Redefining and reviving student activism in DLSU-D

The College of Liberal Arts and Communication Student Council (CLACSC) held Stepping Beyond Borders yesterday, March 5, at the Bulwagang Jose Basa. Rife with learnings from former student activists to tackle the reality of student activism in the country and its of presence in DLSU-D.

The event aimed to emphasize the relevance of student participation on issues concerning the University and the society, as per CLACSC 2017-2018 Public Relations Officer and project head Angelica Juarez. The event also encouraged the student body to partake on student activism while living out the Lasallian core values.



The truth behind student activism

Two esteemed DLSU-D professors from the Social Sciences Department served as speakers for the event. The first speaker, Hon. Aidel Paul Belamide, professor of Anthropology and Sociology, shared his experiences as a student activist at the University of the Philippines Los Baños.

Para sa akin, ang ibig sabihin ng pakikialam o pakikisangkot ay pakikibahagi sa proseso ng pag-alam sa mga sitwasyon, suliranin, at karanasan sa ating lipunan,” he said, further emphasizing that student activism means understanding the society at large—its history, present, and future.

Highlighting student activism as a multiform concept, Belamide stated that the walls of the school should not limit student activism. “Ito ay hindi natatapos sa silid aralan, hindi natatapos sa pagbabasa ng aklat at dyaryo. Sa halip, ang pinakamalalim na hakbang ay ang pagdanas sa nararanasan ng ating mga kababayan. Sa pamamagitan lamang ng pagdanas ng kanilang totoong karanasan mauunawaan natin ang nangyayari sa ating bayan.

Belamide further added that student activism is not only a social responsibility—but a personal accountability as well. “Ano man ang inyong hawakan—armas, pluma, placard—basta ang intensyon niyo ay mabuti para sa inyong kapwa, ang intensyon niyo ay maganda para sa inyong bayan, maituturing kayong aktibista.



The lack of student activism

Belamide was followed by Dr. Phillip Mallari, professor of Development Studies and other social studies subjects, who tackled student activism as a sustainable practice. A former member of the Philippine Christian Movement, he shared that he joined demonstrations with student activists from the College of the Holy Spirit and Ateneo de Manila University, among other schools.

Mallari began his lecture with a question—an observation he aims to underline. “Bakit kadalasan sa mga estudyante ng DLSU-D ay hindi involved sa student activism?” Members of the audience quickly responded, “kasi bawal.” He then clarified that the students are not and should not be prohibited from involving themselves in issues concerning the University and the society.

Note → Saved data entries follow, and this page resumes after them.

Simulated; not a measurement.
{"what": "Modifying a surface, as before an etch: H replaced by Br, on Si(110), with one H on each top Si atom", "coverage": "9 exchanges in the cell, which is 7.2 per nm², or 3/2 for each (1×1) cell of the unreconstructed face", "series": "The coverage changes, through 1, 3, 6, 9 and 12 in the cell.", "method": "Plane-wave PAW DFT in our DFT code, with a smooth cutoff centred on 570 eV, a Γ-centred 3×3 mesh, a dipole correction, and Gaussian smearing of 0.02 eV, extrapolated to zero. Slabs and gases were relaxed in r²SCAN+rVV10. RPBE, rev-vdW-DF2 and HSE06 are single points on the r²SCAN+rVV10 structures and lattice, and of those only rev-vdW-DF2 has dispersion. The cell keeps the untreated lattice, so a modified layer can be strained. Energies have no zero-point, thermal or spin–orbit terms, and none is a barrier. Each slab's energy had a search for lower electronic states, spin-polarised ones included (a lighter one in HSE06). Each gas is the lowest of a few shapes, in each functional's own lowest spin, which needn't be the measured ground state.", "starting_surface": "H₂₄Si₆₀, over 125.4 Å². The slab was cut from the bulk crystal, with 5 atomic layers and an H-capped back. The lowest layer and its H are held.", "search": "Basin hopping with short anneals, on the learned potentials PET-MAD-XS and PET-MAD-S (1.6), which have no spin, tried 10,898 structures, with the added atoms on the surface, in its bonds and beneath it. From the lowest, 200 more were tried on another learned potential. The surface's own atoms could move, but none was added or lost beyond the exchange, which fixes only the net composition. A structure didn't count if a molecule had come off (but for a hydride that hydrogen bonds hold), if two like added atoms had bonded, if one lay among the held atoms, or if it stood over 6 Å above the starting top. DFT calculated 17 of them and relaxed 6, with PET-MAD-S choosing the optimiser's steps. The lowest in this cell needn't be the real surface's form, nor one that it can reach.", "known_errors": "This kind's check against measurements passed for structures, and missed for energies and levels. In r²SCAN+rVV10, 25 bond lengths of adatoms on metals, Si and Ge were off by a mean 1.3% (0.03 Å), and the commonest site was right in all 30 layers, though for I on Ni(100) the lowest structure was a rebuilt one, and not the measured overlayer. It overbound H, O, Cl and I on metals by a mean 12% of the bond to the free atom (0.41 eV in 14 cases, against a mark of 8%), and by 28% in the four with a halogen. On those 14, rev-vdW-DF2 erred by 12% and RPBE by 5%. They take the lowest calculated coverage, which can be below the measured one. In r²SCAN+rVV10, eight changes of a work function, ionisation energy or electron affinity were off by a mean 38% (0.51 eV, against a mark of 25%), and 11 of 12 measured signs were right. The largest error was 87% (2.6 eV), for O on diamond, where the search found a rebuilt layer that the real surface needn't have. No binding energy was checked on a semiconductor. Against nine measured enthalpies of reactions among main-group gases, the bare electronic energies were off by a mean 2% (0.16 eV) in r²SCAN+rVV10, 8% in RPBE, 5% in rev-vdW-DF2 and 2% in HSE06. Against four of tungsten's fluorides, which also lack spin–orbit coupling, r²SCAN+rVV10 overbound by a mean 7% (0.9 eV). Removal energies haven't been checked against measurements, and aren't etch rates. They can jump by several eV between coverages, with how well the hole heals. RPBE's removal energies can be far below the others'. In one test each on Si, TiN and HfO₂, relaxing the slabs in RPBE at its own volume raised them by 1, 5 and 19% (up to 0.65 eV), which closed under a fifth of that difference. A second search, twice as hard and from another seed, lowered the mean reaction energy by over 0.02 eV in none of 30 plain overlayers, and in 6 of 42 rebuilt layers, by up to 6% (and by 25% in one further case, on TaN). On the same structures and one k-point, VASP differed from our DFT code by a mean 1% in both 27 reaction energies (0.01 eV) and 13 removal energies (0.05 eV). A search can miss more than its repeat shows. Series from different starting surfaces reached the same atoms in 15 rebuilt layers, and in 10 of those one ended higher in r²SCAN+rVV10, by 1 to 95% of its mean reaction energy (0.02 to 0.46 eV). A rebuilt layer's shift of levels depends on the structure that its search ended in, which all the methods share. In 42 such layers a second search moved it by a mean 23% (0.23 eV) in r²SCAN+rVV10, and by up to 2 eV, with a change of sign. It moved only one of 30 plain overlayers' shifts.", "lowest_structure_in_r²SCAN+rVV10": "Back bonds broken in the cell, besides those of the atoms that were exchanged: 3. Added atoms that lie beneath a neighbour: 0. Atoms that lie over 1.2 Å from the starting places that they best match: 3 Si (up to 3.6 Å). New bonds among the surface's own atoms: 3 Si–Si. A structure with no broken back bond, and no added atom beneath a neighbour, is within 0.01 eV for each added atom, which is too near to rank.", "reaction_energies_eV (negative is downhill)": [{"reaction": "H(surface) + HBr(g) → Br(surface) + H₂(g)", "mean_from_the_starting_surface": {"r²SCAN+rVV10": -0.72, "RPBE": -0.42, "rev-vdW-DF2": -0.71, "HSE06": -0.48}, "methods_on_its_sign": "they agree", "mean_from_6_to_9_in_the_cell": {"r²SCAN+rVV10": -0.46, "RPBE": -0.31, "rev-vdW-DF2": -0.47, "HSE06": -0.28}}, {"reaction": "H(surface) + 1/2 Br₂(g) → Br(surface) + 1/2 H₂(g)", "mean_from_the_starting_surface": {"r²SCAN+rVV10": -1.24, "RPBE": -0.9, "rev-vdW-DF2": -1.15, "HSE06": -1.03}, "methods_on_its_sign": "they agree"}], "taking_off_an_atom": {"about": "The energy to take one atom of the surface into the gas, alone or with ligands from within 5 Å. PET-MAD-S ranked up to 12 unlike atoms that have enough within that reach, and DFT relaxed what the easiest of those left behind. That had no further search, so each value is an upper bound on its reaction's energy in this cell. A lone atom was taken from a modified site. Bonds and moves are net changes, since a like atom can drop into the hole. Only these products were tried.", "from_this_surface": [{"leaves_as": "SiBr(g)", "its_unpaired_electrons_in_r²SCAN+rVV10": 1, "energy_eV": {"r²SCAN+rVV10": 5.61, "RPBE": 4.34, "rev-vdW-DF2": 5.22, "HSE06": 5.2}, "methods_on_the_sign": "they agree", "bonds_cut": {"Si–Si": 3}, "net_bonds_gained_by_the_rest": {"Si–Si": 1}, "its_ligands": "It had 1 of its 1 ligand already.", "atoms_tried": 3, "largest_move_of_the_rest_Å": 1.49}, {"leaves_as": "SiBr₂(g)", "its_unpaired_electrons_in_r²SCAN+rVV10": 0, "energy_eV": {"r²SCAN+rVV10": 4.62, "RPBE": 2.7, "rev-vdW-DF2": 3.97, "HSE06": 3.98}, "methods_on_the_sign": "they agree", "bonds_cut": {"Si–Si": 3, "Si–Br": 1}, "net_bonds_gained_by_the_rest": {"Si–Si": 2}, "its_ligands": "It had 1 of its 2 ligands, and took 1 from other atoms.", "atoms_tried": 6, "largest_move_of_the_rest_Å": 1.15}, {"leaves_as": "SiBr₄(g)", "its_unpaired_electrons_in_r²SCAN+rVV10": 0, "energy_eV": {"r²SCAN+rVV10": 5.27, "RPBE": 3.07, "rev-vdW-DF2": 4.7, "HSE06": 4.47}, "methods_on_the_sign": "they agree", "bonds_cut": {"Si–Si": 3, "Si–Br": 3}, "net_bonds_gained_by_the_rest": {"Si–Si": 1}, "its_ligands": "It had 1 of its 4 ligands, and took 3 from other atoms.", "atoms_tried": 4, "largest_move_of_the_rest_Å": 1.23}], "from_the_starting_surface": [{"leaves_as": "SiH(g)", "its_unpaired_electrons_in_r²SCAN+rVV10": 1, "energy_eV": {"r²SCAN+rVV10": 6.34, "RPBE": 5.36, "rev-vdW-DF2": 5.85, "HSE06": 6.21}, "methods_on_the_sign": "they agree", "bonds_cut": {"Si–Si": 3}, "net_bonds_gained_by_the_rest": {"Si–Si": 2}, "its_ligands": "It had 1 of its 1 ligand already.", "atoms_tried": 1, "largest_move_of_the_rest_Å": 1.29, "doubts": ["Some of these results are doubtful; see the notes after them."], "notes_on_the_results": {"doubts": ["It has little or no gap in r²SCAN+rVV10, and the mesh was chosen for a slab with one."]}}]}, "the_modified_layer": {"about": "All in r²SCAN+rVV10, as means over each group. For the surface's own atoms, two numbers are the values before and after the modification. Bonds are judged by distance. A back bond joins two of the starting surface's atoms, other than H and terminal groups, and counts as broken once it's 25% longer or another atom has gone into it. ICOHP (more negative for a stronger covalent bond, and not a bond energy) and the bond order ICOBI come from our DFT code's own, still provisional projection, and compare only between bonds of the same elements. Bader's charges are left out where their basins are in doubt. Löwdin's depend on the projection, and show only trends.", "added_atoms": [{"atoms": "9 Br, bonded to 1 Si", "height_over_those_Å": 1.68, "Bader_charge_e": -0.67, "Löwdin_charge_e": -0.14, "Br–Si": {"length_Å": 2.227, "ICOHP_eV": -6.39, "ICOBI": 0.93}}], "lowest_and_highest_added_atom_over_the_starting_top_Å": [0.11, 2.23], "mean_distance_to_the_nearest_like_added_atom_Å": {"Br": 3.59}, "the_surface's_atoms": [{"atoms": "9 Si, bonded to 1 Br of the added atoms", "rise_Å": 0.57, "Bader_charge_e": [0.67, 0.63], "change_of_Löwdin_charge_e": 0.15, "back_bonds_an_atom": {"before": 3.0, "kept": 2.7, "broken": 0.3, "new": {"Si": 0.3}}, "kept_back_bonds": {"to": "Si", "length_Å": [2.345, 2.355], "ICOHP_eV": [-5.57, -5.42], "ICOBI": [0.951, 0.886]}}], "broken_back_bonds_in_the_cell": 3}, "levels_eV": {"about": "The edges are the highest filled and lowest empty levels on the mesh, from the vacuum over the top face. The whole slab's are often states of its untreated back, so the upper half's take only levels with a third or more of their weight above about the starting slab's middle, and can jump by 1 eV or more as a level crosses that share. They are a thin slab's, which may be surface states, and aren't the bulk's ionisation energy or electron affinity.", "edges": {"r²SCAN+rVV10": {"before": {"whole_slab": [-4.82, -3.59], "upper_half": [-4.82, -3.59]}, "after": {"whole_slab": [-5.67, -4.57], "upper_half": [-5.67, -4.57]}}, "HSE06": {"before": {"whole_slab": [-5.05, -3.4], "upper_half": [-5.05, -3.4]}, "after": {"whole_slab": [-5.96, -4.44], "upper_half": [-5.96, -4.44]}}}, "rise_of_the_vacuum_level_over_the_held_atoms'_potential": {"r²SCAN+rVV10": 0.82, "RPBE": 0.74, "rev-vdW-DF2": 0.76, "HSE06": 0.89}}, "other_structures": {"others_that_r²SCAN+rVV10_relaxed_to_within_0.01_to_0.2_eV_a_cell": 0, "some_with_other_sites_or_bonds (which needn't be the next lowest)": [{"r²SCAN+rVV10_energy_above_this_one_eV_a_cell": 0.0, "added_atoms": "9 Br bonded to 1 Si. Broken bonds of the surface's own: 0."}]}, "structure": {"about": "Relaxed in r²SCAN+rVV10, in Cartesian Å, and without its 48 deepest atoms.", "cell": [[11.531, 0.0, 0.0], [0.0, 10.872, 0.0], [0.0, 0.0, 30.0]], "added": ["Br 5.77 2.29 14.32", "Br 1.92 2.29 14.32", "Br 9.61 2.29 14.32", "Br 7.69 6.37 12.85", "Br 3.84 6.37 12.85", "Br 0.00 6.37 12.85", "Br 3.84 9.77 12.20", "Br 7.69 9.77 12.20", "Br 0.00 9.77 12.20"], "others": ["Si 5.77 2.08 12.12", "Si 9.61 2.08 12.12", "Si 1.92 2.08 12.12", "Si 3.84 0.95 11.35", "Si 7.69 0.95 11.35", "Si 0.00 0.95 11.35", "Si 3.84 5.32 10.87", "Si 7.69 5.32 10.87", "Si 0.00 5.32 10.87", "Si 5.77 4.00 10.80", "Si 9.61 4.00 10.80", "Si 1.92 4.00 10.80", "H 9.61 9.03 10.15", "H 1.92 9.03 10.15", "H 5.77 9.03 10.15", "Si 3.84 6.77 9.01", "Si 7.69 6.77 9.01", "Si 0.00 6.78 9.01", "Si 3.84 1.38 8.99", "Si 7.69 1.38 8.99", "Si 0.00 1.38 8.99", "Si 1.92 8.12 8.97", "Si 5.77 8.12 8.97", "Si 9.61 8.12 8.97", "Si 1.92 2.74 8.83", "Si 5.77 2.74 8.83", "Si 9.61 2.74 8.83"]}, "run_times": ["r²SCAN+rVV10 relaxation of the starting surface in our DFT code, with other functionals' single points (84 atoms): 344 s on 16 vCPUs (AMD EPYC).", "r²SCAN+rVV10 relaxations of a gas in our DFT code, with other functionals' single points, 7 runs (2 to 5 atoms): 29 to 682 s each on 8 vCPUs (AMD EPYC, Intel Xeon).", "relaxations with the treatment undone, on the learned potential PET-MAD-S (1.6): 121 s on 16 vCPUs (Intel Xeon).", "r²SCAN+rVV10 relaxations of the surfaces that products leave behind, in our DFT code, with other functionals' single points, 2 runs (79 to 82 atoms): 886 to 6,330 s each on 16 vCPUs (AMD EPYC, Intel Xeon).", "HSE06 single points in our DFT code, from r²SCAN+rVV10's states (84 atoms): 1,144 s on 32 vCPUs (Intel Xeon).", "basin hopping on the learned potentials PET-MAD-XS and PET-MAD-S (1.6), 2 runs (84 atoms): 1,370 to 1,676 s each on 16 vCPUs (AMD EPYC, Intel Xeon).", "random changes to structures, with no calculation: 6 s on 4 vCPUs (AMD EPYC).", "relaxations with a learned potential, and not DFT (84 atoms): 9 s on one shared H100.", "r²SCAN+rVV10 relaxations of a coverage's candidates in our DFT code, with other functionals' single points (84 atoms): 1,009 s on 16 vCPUs (AMD EPYC).", "HSE06 single points in our DFT code, from r²SCAN+rVV10's states (84 atoms): 96 s on one H100."]}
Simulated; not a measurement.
{"material": "MoRh₃ on O-terminated diamond(001)", "family": "contacts to diamond", "design": {"semiconductor": "diamond", "face": "(001)", "contact": "MoRh3", "termination": "O"}, "name": "MoRh₃ on O-terminated diamond(001)", "semiconductor": "diamond", "semiconductor_face": "(001)", "contact": "MoRh3", "contact_structure": "relaxed from COD 1523677", "contact_space_group": "P6_3/mmc", "spin": "none, so any magnetic order is left out", "terminating_element": "O", "segregated_element": null, "method": "Periodic cells of alternating semiconductor and contact, each with two interfaces and its own orientation of the contact, which takes the strain. The learned potential PET-MAD chose each cell's endings and arrangement. Our DFT code then relaxed all but the semiconductor's middle in r²SCAN (PAW, 480 eV). A barrier joins r²SCAN's Fermi level to the bulk's HSE06 band edges through the electrostatic potential in that middle, with spin–orbit coupling in the valence edge. It and the interface energy are means of the cell's two interfaces. The interface energy is against the bulk semiconductor and the strained contact, whose strain energy is the learned potential's, at the chemical potentials given, which are in the middle of any range that is left free, and against the pure element for any added atoms. That with no reservoir has each cell at the potentials that favour it least, of those that the two crystals allow. A relaxation has settled once its forces are under 0.12 eV/Å and the next step promises under 0.03 eV, or once they are under 0.35 eV/Å and two steps have gained under 0.03 eV.", "check_against_measurements": {"summary": "This method failed its comparison with measurements on such contacts. Against published hole barriers of 38 contacts on bare or terminated diamond, it was 0.62 eV off (root mean square), and 0.31 eV too high on average. The difference between two contacts or terminations was 0.66 eV off, which ties with the 0.67 eV of predicting none. Compounds and interface energies are unchecked. That comparison came before terminated faces were made to keep their order, and a rerun of most of those cases was no better. The calculated gap is 5.30 eV, against a measured 5.47 (as quoted by Baumann and Nemanich, Journal of Applied Physics 83, 2072, 1998). So these values are this method's, and aren't known to be a real contact's.", "properties": {}}, "notes": ["the interface energy includes the added atoms' binding, against their own gas or crystal, so it can be negative", "every interface is clean and at 0 K; the search lets the outer 3 to 4 Å of each crystal mix, which for a reactive metal can take up most or all of the contact, as that may be only 11 Å thick", "the search is short and can miss the lowest arrangement, and the barriers have no image lowering or band bending", "the k-mesh is shifted to leave out the zone's centre, so states at a band's very edge aren't sampled; a negative barrier means that the Fermi level lies in the band, and its size is rough", "VASP supplied the band edges' small steps from the k-mesh to the true extrema, and the spin–orbit shift", "each face has one terminating atom for each of its outer atoms, and the search favoured arrangements that keep that layer on it under the contact"], "electron_barrier_eV": 3.25, "hole_barrier_eV": 2.05, "hse06_band_gap_eV": 5.3, "interface_energy_J_per_m2": -0.27, "interface_energy_with_no_reservoir_J_per_m2": -0.26, "values_are": "means over the cells", "cells_without_a_result": 0, "barrier_standard_error_eV": 0.37, "barrier_standard_error_is": "from the 0.52 eV by which such a contact's cells usually scatter", "chemical_potentials_against_the_elements_eV": {"C": 0.0, "Mo": -0.52, "Rh": -0.17}, "cells": [{"contact_face": "(20-21)", "contact_strains_percent": [5.7, 0.0], "area_angstrom2": 57.1, "formula": "C162Mo14O18Rh42", "electron_barrier_eV": 3.18, "hole_barrier_eV": 2.11, "interface_energy_J_per_m2": -0.19, "rough_electron_barriers_at_the_semiconductors_upper_and_lower_faces_from_the_field_in_its_middle_eV": [3.35, 3.02], "k_mesh": [6, 4, 1], "largest_force_eV_per_angstrom": 0.265, "relaxation_settled": true, "thickest_mixed_layer_angstrom": 0.0, "contact_atoms": 56, "contact_atoms_over_3.6_angstrom_from_the_semiconductors": 41, "structure_from_the_learned_potential": {"lattice_angstrom": [[2.518, 5.035, 0.0], [-10.071, 2.518, 0.0], [2.636, -0.618, 33.22]], "species": ["Rh", "Rh", "Rh", "Mo", "Rh", "Rh", "Mo", "Rh", "Rh", "Rh", "Rh", "Mo", "Rh", "Rh", "Rh", "Mo", "O", "O", "O", "O", "O", "O", "O", "O", "O", "C", "C", "C", "C", "C", "C", "C", "C", "C", "C", "C", "C", "C", "C", "C", "C", "C", "C", "C", "C", "C", "C", "C", "C", "C", "C", "C", "C", "C", "C", "C", "C", "C", "C", "C", "C", "C", "C", "C", "C", "C", "C", "C", "C", "C", "C", "C", "C", "C", "C", "C", "C", "C", "C", "C", "C", "C", "C", "C", "C", "C", "C", "C", "C", "C", "C", "C", "C", "C", "C", "C", "C", "C", "C", "C", "C", "C", "C", "C", "C", "C", "C", "C", "C", "C", "C", "C", "C", "C", "C", "C", "C", "C", "C", "C", "C", "C", "C", "C", "C", "C", "C", "C", "C", "C", "C", "C", "C", "C", "C", "C", "C", "C", "C", "C", "C", "C", "C", "C", "C", "C", "C", "C", "C", "C", "C", "C", "C", "C", "C", "C", "C", "C", "C", "C", "C", "C", "C", "C", "C", "C", "C", "C", "C", "C", "C", "C", "C", "C", "C", "C", "C", "C", "C", "C", "C", "C", "C", "C", "C", "C", "C", "O", "O", "O", "O", "O", "O", "O", "O", "O", "Rh", "Mo", "Rh", "Rh", "Mo", "Rh", "Rh", "Rh", "Rh", "Mo", "Rh", "Rh", "Mo", "Rh", "Rh", "Rh", "Rh", "Rh", "Rh", "Mo", "Mo", "Rh", "Rh", "Rh", "Rh", "Rh", "Rh", "Mo", "Mo", "Rh", "Rh", "Rh", "Rh", "Rh", "Rh", "Mo", "Mo", "Rh", "Rh", "Rh"], "cartesian_positions_angstrom": [[-1.055, 1.707, -12.404], [0.215, 4.244, -12.39], [-4.878, 5.54, -12.331], [-6.094, 2.955, -12.246], [-3.7, 1.66, -12.018], [-8.781, 2.919, -12.054], [-2.468, 4.152, -11.96], [-7.514, 5.424, -11.956], [-4.5, 3.726, -10.381], [-3.232, 6.196, -10.374], [1.868, 4.975, -10.353], [0.52, 2.47, -10.347], [-0.817, 4.841, -10.135], [-2.042, 2.356, -10.099], [-7.379, 3.611, -10.014], [-5.812, 6.094, -9.852], [-4.633, 5.068, -8.483], [0.626, 2.521, -8.284], [-6.975, 5.054, -8.274], [-8.263, 2.48, -8.19], [1.797, 4.993, -8.173], [-0.787, 5.08, -8.097], [-1.544, 2.522, -7.88], [-6.073, 2.53, -7.867], [-3.801, 2.518, -7.824], [-0.179, 2.514, -7.247], [-7.368, 2.501, -7.181], [-7.412, 5.046, -7.12], [2.412, 5.028, -7.112], [-4.455, 5.041, -7.08], [-0.202, 5.039, -7.029], [-2.629, 2.521, -7.024], [-4.978, 2.512, -7.019], [-2.932, 5.032, -6.877], [-7.514, 3.778, -6.302], [-0.023, 1.258, -6.3], [-7.53, 6.291, -6.288], [-0.042, 3.757, -6.277], [-4.928, 6.302, -6.26], [-4.958, 3.786, -6.205], [-2.555, 1.253, -6.19], [-2.569, 3.788, -6.166], [-2.527, 6.274, -6.162], [-8.807, 3.776, -5.402], [-6.254, 6.289, -5.392], [1.247, 3.758, -5.376], [-6.265, 3.81, -5.364], [-1.269, 1.253, -5.345], [-1.281, 3.775, -5.335], [-3.795, 1.232, -5.294], [-3.769, 6.338, -5.274], [-3.783, 3.752, -5.252], [-8.802, 2.514, -4.487], [-8.808, 5.023, -4.479], [1.258, 5.028, -4.467], [-6.282, 5.045, -4.469], [-1.261, 2.514, -4.451], [-6.289, 2.548, -4.434], [-1.263, 5.022, -4.431], [-3.781, 5.041, -4.409], [-3.783, 2.502, -4.409], [-7.553, 2.518, -3.561], [-7.553, 5.036, -3.561], [-5.036, 2.518, -3.561], [-5.036, 5.036, -3.561], [-2.518, 2.518, -3.561], [-2.518, 5.036, -3.561], [0.0, 0.0, -3.561], [0.0, 2.518, -3.561], [0.0, 5.036, -3.561], [-7.553, 3.777, -2.67], [-7.553, 6.294, -2.67], [-5.036, 3.777, -2.67], [-5.036, 6.294, -2.67], [-2.518, 3.777, -2.67], [-5.036, 1.259, -2.67], [0.0, 1.259, -2.67], [0.0, 3.777, -2.67], [-2.518, 1.259, -2.67], [-3.777, 6.294, -1.78], [-6.294, 3.777, -1.78], [-3.777, 1.259, -1.78], [-3.777, 3.777, -1.78], [-1.259, 1.259, -1.78], [-1.259, 3.777, -1.78], [-6.294, 6.294, -1.78], [-8.812, 3.777, -1.78], [1.259, 3.777, -1.78], 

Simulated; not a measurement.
{"formula": "Sr3Ga2As4", "space_group": "C2/c", "property": "surface energy and band edges", "of": {"face": "(1 1 0)", "termination": "As, with Ga at 0.10 Å beneath it as cut"}, "method": {"name": "r²SCAN+rVV10 on a slab, with HSE06 for the band edges that are marked so", "program": "dft", "known_error": "In our tests on ten faces, ionisation energies were on average 0.4 eV off in HSE06 and 0.8 in r²SCAN, and up to 1.1 and 1.7 too low (MgO), and seven faces' affinities 0.3 and 0.4 eV off on average, and up to 0.9 and 1.2; the surface energy is untested."}, "notes": ["The cut breaks 10.3 Sr–As (3.05 to 3.11 Å) and 3.4 Ga–As (2.54 Å) bonds per nm², for the two new faces together.", "The slab is bare and stoichiometric. A learned potential (PET-OMat) chose its cut and starting positions, from which r²SCAN+rVV10 relaxed it, with its middle held. A reconstruction may have been missed."], "caution": "The crystal's structure or ground state is in some doubt; see the notes after the results.", "structure": {"cell": {"a": 13.494, "b": 10.486, "c": 6.786, "beta": 90.34}, "sites": [["Sr", "4e", 0, 0.1003, 0.25], ["Sr", "8f", 0.1231, 0.3727, 0.9656], ["Ga", "8f", 0.2037, 0.1206, 0.583], ["As", "8f", 0.1169, 0.3249, 0.477], ["As", "8f", 0.1563, 0.0848, 0.9282]], "relaxed_in": "r²SCAN+rVV10", "starting_structure": "a calculated one from the Materials Project", "slab": {"atoms": 54, "thickness_A": 24.8, "surface_cell": {"a": 6.79, "b": 8.54, "gamma": 89.7}}}, "values": {"surface_energy_J_per_m2": 0.76, "ionisation_energy_eV": 3.65, "electron_affinity_eV": 2.58, "ionisation_energy_hse06_eV": 3.74, "electron_affinity_hse06_eV": 2.39, "gap_at_face_eV": 1.07, "tensile_surface_stress_averaged_over_directions_N_per_m": 0.9, "outer_atoms_move_out_from_slab_middle_A": {"As": 0.18}}, "ground_state": {"method": "r²SCAN+rVV10", "program": "dft", "energy_above_hull_meV_per_atom": 0, "magnetic_order": "none"}, "notes_on_the_results": {"notes": ["Another cut of this face gives 0.8 J/m².", "The remaining notes are on the crystal's structure and ground state.", "At its size, the gap in r²SCAN+rVV10 is typically 20 to 40% too narrow, by our tests, and can be under half the real one."]}, "run_times": {"this_property": ["The learned potential PET-OMat, first guess at the structure, which DFT may not use (18 atoms): 8 s on 4 vCPUs (AMD EPYC).", "The learned potential PET-OMat, screening and relaxations of candidate slabs, 3 runs (at most 128 atoms): from 65 s (1 face) to 4.3 min (13 faces) on 16 vCPUs, summing to 7.2 min.", "r²SCAN+rVV10 relaxation in a fixed cell (72 atoms, 4 k-points, cell with vacuum, 5 steps): 88 s on 16 vCPUs (AMD EPYC).", "r²SCAN+rVV10 single point (72 atoms, 4 k-points, cell with vacuum): 61 s on 16 vCPUs (Intel Xeon).", "r²SCAN+rVV10 single point, 2 runs: 13 s (18 atoms, 32 k-points) and 48 s (36 atoms, 40 k-points) on 4 vCPUs (AMD EPYC 9R45).", "r²SCAN+rVV10 relaxation in a fixed cell, 6 runs (cell with vacuum): from 29 s (36 atoms, 6 k-points, 5 steps) to 4.7 min (108 atoms, 6 k-points, 6 steps) on 16 vCPUs (AMD EPYC), summing to 9.8 min.", "r²SCAN+rVV10 relaxation in a fixed cell (36 atoms, 6 k-points, cell with vacuum, 5 steps): 4 s on one H100 GPU.", "r²SCAN+rVV10 single point, 18 runs: from 14 s (36 atoms, 4 k-points, cell with vacuum) to 9.2 min (108 atoms, 28 k-points, cell with vacuum) on 16 vCPUs, summing to 29 min.", "r²SCAN+rVV10 single point, 2 runs (18 atoms): 15 s (3×3×3 k-mesh) and 20 s (36 k-points) on 4 vCPUs.", "r²SCAN+rVV10 single point with band energies, 4 runs (cell with vacuum): from 83 s (54 atoms, 9 k-points, bands at 20 k-points) to 9.5 min (108 atoms, 8 k-points, bands at 17 k-points) on 16 vCPUs (AMD EPYC), summing to 16 min.", "r²SCAN+rVV10 single point with band energies, 2 runs (18 atoms, bands at 1 k-point): 16 s (16 k-points) and 23 s (36 k-points) on 4 vCPUs (AMD EPYC).", "HSE06 single point with band energies (18 atoms, 36 k-points, bands at 3 k-points): 38 s on 32 vCPUs (AMD EPYC).", "HSE06 single point, 4 runs (cell with vacuum): from 58 s (36 atoms, 4 k-points) to 3.6 min (72 atoms, 2 k-points) on 16 vCPUs (AMD EPYC), summing to 8.3 min.", "Together these used 20 vCPU-hours and 4 s of an H100.", "These runs were for 5 cuts of its faces together."]}}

“Have you heard na magkakaroon tayo ng tuition fee increase? So, what are you going to do? Sit down and relax? Ganoon na lang ba ang gagawin niyo? How can you articulate what you want to say if you are not active, if you are not participating to the activities related to this negotiation?”

For his conclusion, Mallari enumerated four ways how student activism can be sustained in the University. According to him, the students must be vigilant, inform themselves, inform other students, and encourage other students to also be vigilant, informed, and knowledgeable. “Dapat, ang mga taga-DLSU-D, aktibo sa mga ganitong bagay,” he dared.


Many people believe that student activism brings more peril than advantage—leading to its dissuasion and disapproval. But student learning should not be restricted to just academics as there are lessons only society can provide.

Contrary to conventional views, student activism does not promote hostility and violence—doubtlessly, it upholds the courage to step beyond borders.